Interview with Jon Corbett

Jon Corbett's languages Cree# and Ancestral Code allow programming in Cree keywords using Cree concepts and metaphors. In addition to this language, Corbett's PhD research has led to his Indigenous Coding Framework, a work-in-progress that will help other Indigenous communities bring to computation not only their languages but their cultural logic and values as well. Corbett describes the challenges of this work, from the danger of accidentally including colonial understandings in such a system, to working with technologies that assume programming languages have Roman-character keywords.

» First, for people who are not yet familiar with Cree#, can you describe the how you expect it to be used?

My desired output for this language is graphical based. I originally envisioned it as a kind of “Processing for Indigenous Languages”. Where the output is generative and graphic. The generative aspect is crucial in the representation of the Indigenous worldview, because when the program ends whatever display was generated is destroyed (comes to end of life).
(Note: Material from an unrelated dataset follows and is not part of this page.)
First-principles data

According to r²SCAN, Pb2Cd2SSe3 (Cm) (at 3 GPa) has a directionally averaged hole effective mass (harmonic mean) of 0.478 m_e. According to HSE06, SrAl2O4 (strontium aluminate) (Ama2) (remark: doubtful) has a directionally averaged hole effective mass (harmonic mean) of 1.902 m_e. At the PBEsol+SOC level, Li2AlH5 (P4/mmm) shows a directionally averaged hole effective mass (harmonic mean) of 0.791 m_e. According to r²SCAN, MgZn2Cl6 (C2/m) (-1.5% biaxial strain in the (001) plane) (remark: doubtful) has a directionally averaged hole effective mass (harmonic mean) of 1.117 m_e. According to r²SCAN, LiInGeSe4 (I-4) has a directionally averaged hole effective mass (harmonic mean) of 0.461 m_e. According to SCC-DFTB+LJ (tight binding), C28H30O2S2 (P-1) (remark: doubtful) has a directionally averaged hole effective mass (harmonic mean) of 8.960 m_e. According to r²SCAN, CdHg2S3 (Cc) has a directionally averaged hole effective mass (harmonic mean) of 0.121 m_e and a median optical transition energy of 3.932 eV. At the LAK level, Bi2O2Se (bismuth oxyselenide) (I4/mmm) (+0.75% uniaxial strain along [100]) shows a directionally averaged hole effective mass (harmonic mean) of 0.563 m_e, a strain energy per atom of 0.382 meV atom⁻¹ and a tension-positive uniaxial stress of 0.917 GPa. Experiment gives unstrained Bi2O2Se (I4/mmm) a hole mass of 0.3 m_e (single crystal, transverse, ARPES). At the r2SCAN+SOC level, CdWN2 (P63/mmc) (on the lattice of ZnWN2) shows a directionally averaged hole effective mass (harmonic mean) of 0.784 m_e. According to r²SCAN, NaLiSc2S4 (P3m1) (-4.5% biaxial strain in the (0001) plane) has a directionally averaged hole effective mass (harmonic mean) of 0.493 m_e, a strain energy per atom of 41.05 meV atom⁻¹ and a ⟨σ∥⟩ (tension positive) of -8.048 GPa. According to HSE06, CaY2ZrO6 (R3) (+4.5% shear strain between [0001] and [11-20]) (remark: doubtful) has a directionally averaged hole effective mass (harmonic mean) of 2.688 m_e. According to r²SCAN, CaNa2I4 (C2/m) (remark: doubtful) has a directionally averaged hole effective mass (harmonic mean) of 1.097 m_e. According to PBEsol, kyanite (Al2SiO5) (P-1) (+2% biaxial strain in the (001) plane, other dimensions held) (remark: doubtful: a label or description may not fit the structure that was computed) has a directionally averaged hole effective mass (harmonic mean) of 2.707 m_e, a strain energy per atom of 8.809 meV atom⁻¹ and a ⟨σ∥⟩ (tension positive) of 7.772 GPa. At the LDA level, PbGeBr4 (C2/m) (remark: doubtful) shows a directionally averaged hole effective mass (harmonic mean) of 0.729 m_e and a ΔE (vs. C2 phase) of -0.520 meV atom⁻¹. At the PBEsol level, Ca2SnO4 (calcium orthostannate) (Pbam) (+3% biaxial strain in the (010) plane) shows a directionally averaged hole effective mass (harmonic mean) of 1.941 m_e, a strain energy per atom of 14.49 meV atom⁻¹ and a ⟨σ∥⟩ (tension positive) of 5.869 GPa. According to HLE16, BaBiCuSe3 (Cmcm) has a directionally averaged hole effective mass (harmonic mean) of 2.208 m_e. According to mBJ, PbMg2O3 (Immm) has a directionally averaged hole effective mass (harmonic mean) of 0.540 m_e. According to HISS, C6N6O3 (P2_1) (at 2 GPa) (remark: doubtful) has a directionally averaged hole effective mass (harmonic mean) of 3.209 m_e. According to PBEsol, magnesium metagermanate ilmenite (+0.5% uniaxial strain along [0001]) has a directionally averaged hole effective mass (harmonic mean) of 1.887 m_e, a strain energy per atom of 0.143 meV atom⁻¹ and a tension-positive uniaxial stress of 1.309 GPa. At the PBEsol+D3(BJ) level, CuAgAl2S2Te2 (C2) (P1 order with 50% unlike pairs) (remark: doubtful) shows a directionally averaged hole effective mass (harmonic mean) of 0.526 m_e. At the r²SCAN level, Ag2SiO3 (silver metasilicate) (P2_12_12_1) (-1.6% uniaxial strain along [010]) shows a directionally averaged hole effective mass (harmonic mean) of 2.104 m_e, a strain energy per atom of 0.473 meV atom⁻¹ and a tension-positive uniaxial stress of -0.617 GPa. At the r²SCAN level, CdSr2MnO5 (Immm) (remark: not the ground state; doubtful) shows a directionally averaged hole effective mass (harmonic mean) of 2.213 m_e. At the TASK level, SiS2 (silicon disulfide) (I-42d) (at 6 GPa) shows a directionally averaged hole effective mass (harmonic mean) of 0.984 m_e. At the MS0 level, Ba2MgAs2 (Ibam) shows a directionally averaged hole effective mass (harmonic mean) of 0.414 m_e. At the r²SCAN level, Bi6O8S (R-3) shows a directionally averaged hole effective mass (harmonic mean) of 1.679 m_e and a median optical transition energy of 5.423 eV. At the r²SCAN level, CsGaSe3 (Cc) shows a directionally averaged hole effective mass (harmonic mean) of 1.517 m_e. At the PBEsol level, BaSr2Ti3O9 (P-3m1) (+0.8% uniaxial strain along [11-20]) (remark: doubtful) shows a directionally averaged hole effective mass (harmonic mean) of 1.128 m_e. According to r²SCAN, BaCdBiF (P4/nmm) has a directionally averaged hole effective mass (harmonic mean) of 0.281 m_e. According to WC, CaF2 (Fm-3m) (+1% uniaxial strain along [111], other dimensions held) has a directionally averaged hole effective mass (harmonic mean) of 1.973 m_e. According to SCAN+rVV10, ScAsS4 (I-4) has a directionally averaged hole effective mass (harmonic mean) of 1.472 m_e. At the optB88-vdW level, BaCaPH (P6_3mc) (remark: doubtful) shows a directionally averaged hole effective mass (harmonic mean) of 1.665 m_e. According to HSE06, r-BN (R3m) (+4.5% shear strain between [1-100] and [11-20]) (remark: doubtful) has a directionally averaged hole effective mass (harmonic mean) of 0.882 m_e.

And subsequent running of the program – though they may produce similar results will never be graphically identical to any previous execution. This mimics the “real” world equivalent of listening to a story from a storyteller – who might change it slightly each time, so the same story is never the same twice.

Additionally, many Indigenous peoples use their arts and crafts as knowledge and story histories. So being able to create a graphic from story ties the language to a visual archive, and moves the creative process into a digital practice that has the same result.